The management and staff of PIWAMP and other relevant stakeholders last Friday held a two-day annual consultative meeting for the year 2012 at Jenoi in Lower River Region.
The forum of important learning exercise brought together project staff, service providers and project beneficiaries to discuss and agree on courses of action for project activities that have been implemented.
The consultative forum also afforded all the stakeholders the opportunity to discuss openly critical issues affecting project implementation and to come to terms on the way forward.
In his overview of the project, PIWAMP Project Coordinator Momodou L. Gaasama said the realization that all the ecologies in the landscape are interlinked and cannot be targeted separately has led to the adoption of the concept of integrated watershed management in The Gambia.
It was then agreed by experts in the agriculture and natural resources sector, he explained, that a new follow-up project must be formulated to address all the environmental issues leading to low agricultural production and poor natural resource management, thus, the participatory integrated watershed management project (PIWAMP).
Mr Gassama also said The Gambia government in fulfilling its obligations to enable poor rural people to overcome poverty and achieve household food security and developed strategies within the project to ensure the goals are obtained through a sustainable use of the country’s land resource.
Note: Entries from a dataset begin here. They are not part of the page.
Calculated properties

TASK gives Fe5Ga2Si (space group I4/mmm, No. 139) an average DOS within approximately ±0.2 eV of the Fermi level of 0.841 states/eV per atom, an electron spin polarization in an energy window around EF of -64.49 % and a largest local spin magnetic moment μ_spin of 2.693 μ_B.
DFT-HSE06 gives Au2GaPb2 (space group Cmc21, No. 36) an average DOS within approximately ±0.2 eV of the Fermi level of 0.252 states/eV per atom.
vdW-DF2 gives HfRu4Zn2Ge (space group P4/mmm, No. 123) an average DOS within approximately ±0.2 eV of the Fermi level of 1.074 states/eV per atom.
DFT-r2SCAN gives MnNi6Hg (space group P-6m2, No. 187) an average DOS within approximately ±0.2 eV of the Fermi level of 0.745 states/eV per atom, an electron spin polarization in an energy window around EF of -56.50 % and a largest local spin magnetic moment μ_spin of 3.808 μ_B.
optB88-vdW+SOC predicts that CoNi2Pb (space group P4/mmm, No. 123) has an average DOS within approximately ±0.2 eV of the Fermi level of 0.956 states/eV per atom, a largest local spin magnetic moment μ_spin of 0.822 μ_B and a highest atom-resolved orbital moment mL in absolute value of 0.077 μ_B.
optB88-vdW gives manganese metal (space group P63/mmc, No. 194) (pressurized to 15 GPa) an average DOS within approximately ±0.2 eV of the Fermi level of 1.274 states/eV per atom.
DFT (LDA) predicts that IrCu4Al5 (space group C2/m, No. 12) has an average DOS within approximately ±0.2 eV of the Fermi level of 0.277 states/eV per atom.
mBEEF predicts that PdCuGa2 (space group P4/mmm, No. 123) has an average DOS within approximately ±0.2 eV of the Fermi level of 0.280 states/eV per atom and a mean carrier speed at the Fermi energy of 8.966 10⁵ m/s.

Calculations on Ir3PtAl4 [P4/mmm] with HSE (remark: doubtful: it includes the strain energy of another functional's geometry) yield an energy of formation of -1.14 eV per atom.

With HSE, we obtain for stannite CuZn<sub>2</sub>InS<sub>4</sub> a lattice constant a of 5.485 Å, a lattice constant c of 11.02 Å, a density of 4.379 g/cm³, a mean distance to the nearest neighbour of 2.358 Å, a shortest distance from In to its first shell of neighbours of 2.468 Å and a longest distance from In to its first shell of neighbours of 2.468 Å.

DFT results

Compound; Space group; System; Method; Result
IrSn2; Fm-3m; -0.8% biaxial strain in the (001) plane; LAK; "electronic density of states near the Fermi level (within about 0.2 eV) 0.372 states/eV per atom; mean Fermi speed 8.511 10⁵ m/s"
K4Li2AlGaP4; I222; under biaxial strain of -1.5% in the (001) plane; DFT-r2SCAN; volume per atom 23 Å³ per atom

First-principles data

When Ce3Co8P6 (Cmmm) is calculated with r²SCAN, the volume per atom is 14 Å3/atom.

Computed values

GW (G0W0 from PBE) gives NaSnP (P63mc) (+1% biaxial strain in the (10-10) plane) a calculated lowest direct bandgap of 1.444 eV.

GFN1-xTB (tight binding) predicts that NbW3S8 (#8) (under uniaxial strain of -2% in the [010] direction) has an electronic density of states near the Fermi level (within about 0.4 eV) of 0.536 states/eV per atom, an energy relative to the unstrained structure of 3.562 meV/atom and a σ (uniaxial, tension positive) of -3.590 GPa.

DFT-PBEsol gives LiPdGa2 (#225) (pressurized to 5 GPa) a bulk modulus K of 124 GPa.

DFT (LDA) predicts that Sc7YN8 (#65) has a mean atomic volume of 11 A^3/atom.

DFT-HSE06 predicts that ST12 Ge (remark: doubtful: the step to a band edge, which was taken from another method's bands, may not hold here) has a calculated VBM–CBM gap of 0.8 eV.

GFN1-xTB (tight binding) gives W3MoSe8 (Pmm2) (+3% biaxial strain in the (010) plane) a calculated lowest direct bandgap of 1.269 eV.

PET-OMAD-S (machine-learned potential) gives ordered In0.75Ga0.125Al0.125As (#6) an E_f of -0.2 eV/atom.

DFT (LDA) predicts that a sheet of ZrS2 (under an in-plane biaxial strain of -0.75%) has an energy relative to the unstrained structure of 1.651 meV/atom and an average in-plane stress σ2D (+ tensile, − compressive) of -0.752 N/m.

DFT-PBEsol gives B1 ScN (biaxial ε∥ = +4.5%, (001) plane) a lowest zone-centre optic mode frequency (negative when imaginary) of 135.6 cm-1.

In the lab, GaSe (P63/mmc) at ambient pressure shows a smallest direct gap of 1.97 eV (powder, diffuse reflectance). BLYP+D3 gives beta-GaSe (P63/mmc) (at 1.5 GPa) a calculated lowest direct bandgap of 0.240 eV.

PET-OMAD-S+D3(BJ) (machine-learned potential) gives MgCd2Te3 (#186) a G_Hill of 11.06 GPa, a Young's modulus E in the Hill approximation of 30.53 GPa, an elastic stiffness constant C11 of 58.02 GPa, an elastic stiffness constant C12 of 37.82 GPa, an elastic stiffness constant C13 of 30.53 GPa and an elastic stiffness constant C33 of 67.14 GPa.

vdW-DF-cx gives RuFe4 (#69) an electronic density of states near the Fermi level (within about 0.2 eV) of 0.969 states/eV per atom, a spin polarisation of the electronic states near the Fermi level of 15.91 % and a maximum local spin moment of 2.391 μB.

He said that as a result a participatory approach that ensured beneficiary contribution of unskilled labour during land development, while the project took responsibility for all other cost, was applied for PIWAMP.
He also said the PMU also comprises a financial controller, community mobilization officer, and monitoring and evaluation officer saying the team is aided by other support staff, field supervisors, principal officers and conservation field assistants (CFA).
The PMU, he added, is also supervised by a project steering committee (PSC) composed of permanent secretaries of ministries of agriculture and finance, and key institutions in the ANR sector.
The PSC approves the project implementation plan, annual work plans and budgets and also provides overall policy guidance, he said.
For the execution of the project activities and acquisition of M&E system information, the PMU signs annual agreements with eight implementing agencies called service providers, he said, adding that the service providers, in collaboration with project beneficiaries, will implement activities through a participatory approach.
It is the spirit of participatory implementation and ownership that brought together some PIWAMP project staff, service providers and project beneficiaries to critically reflect on the 2011 activities and come up with sound recommendations to ensure improved service delivery.
Speaking on behalf of the governor of LRR, Alhagie Jatta, a community development officer, said the forum was significant and development-oriented. “Therefore, on behalf of the deputy governor I urge all participants to devote their time and sincerity to openly discuss issues that will benefit the people and the beneficiaries.”
In his official opening speech, Asheme Cole, deputy permanent secretary at the Ministry of Agriculture responsible for projects and programmes, thanked the PIWAMP management and their staff under the coordination of their project to coordinator Gassama and to the regional agricultural directors across the country for making the forum a success.
He also expressed delight at seeing over eighty farmers participating in the all-important forum.
DPS Cole also noted the importance of the forum, saying it is through such forums that opportunity is created for the farmers and the project managers to discuss and come up with key recommendations that will fill the gaps of concern.
She also used the occasion to advise the farmers and the project management to take the forum seriously and “not to hesitate to raise their issues of concern”.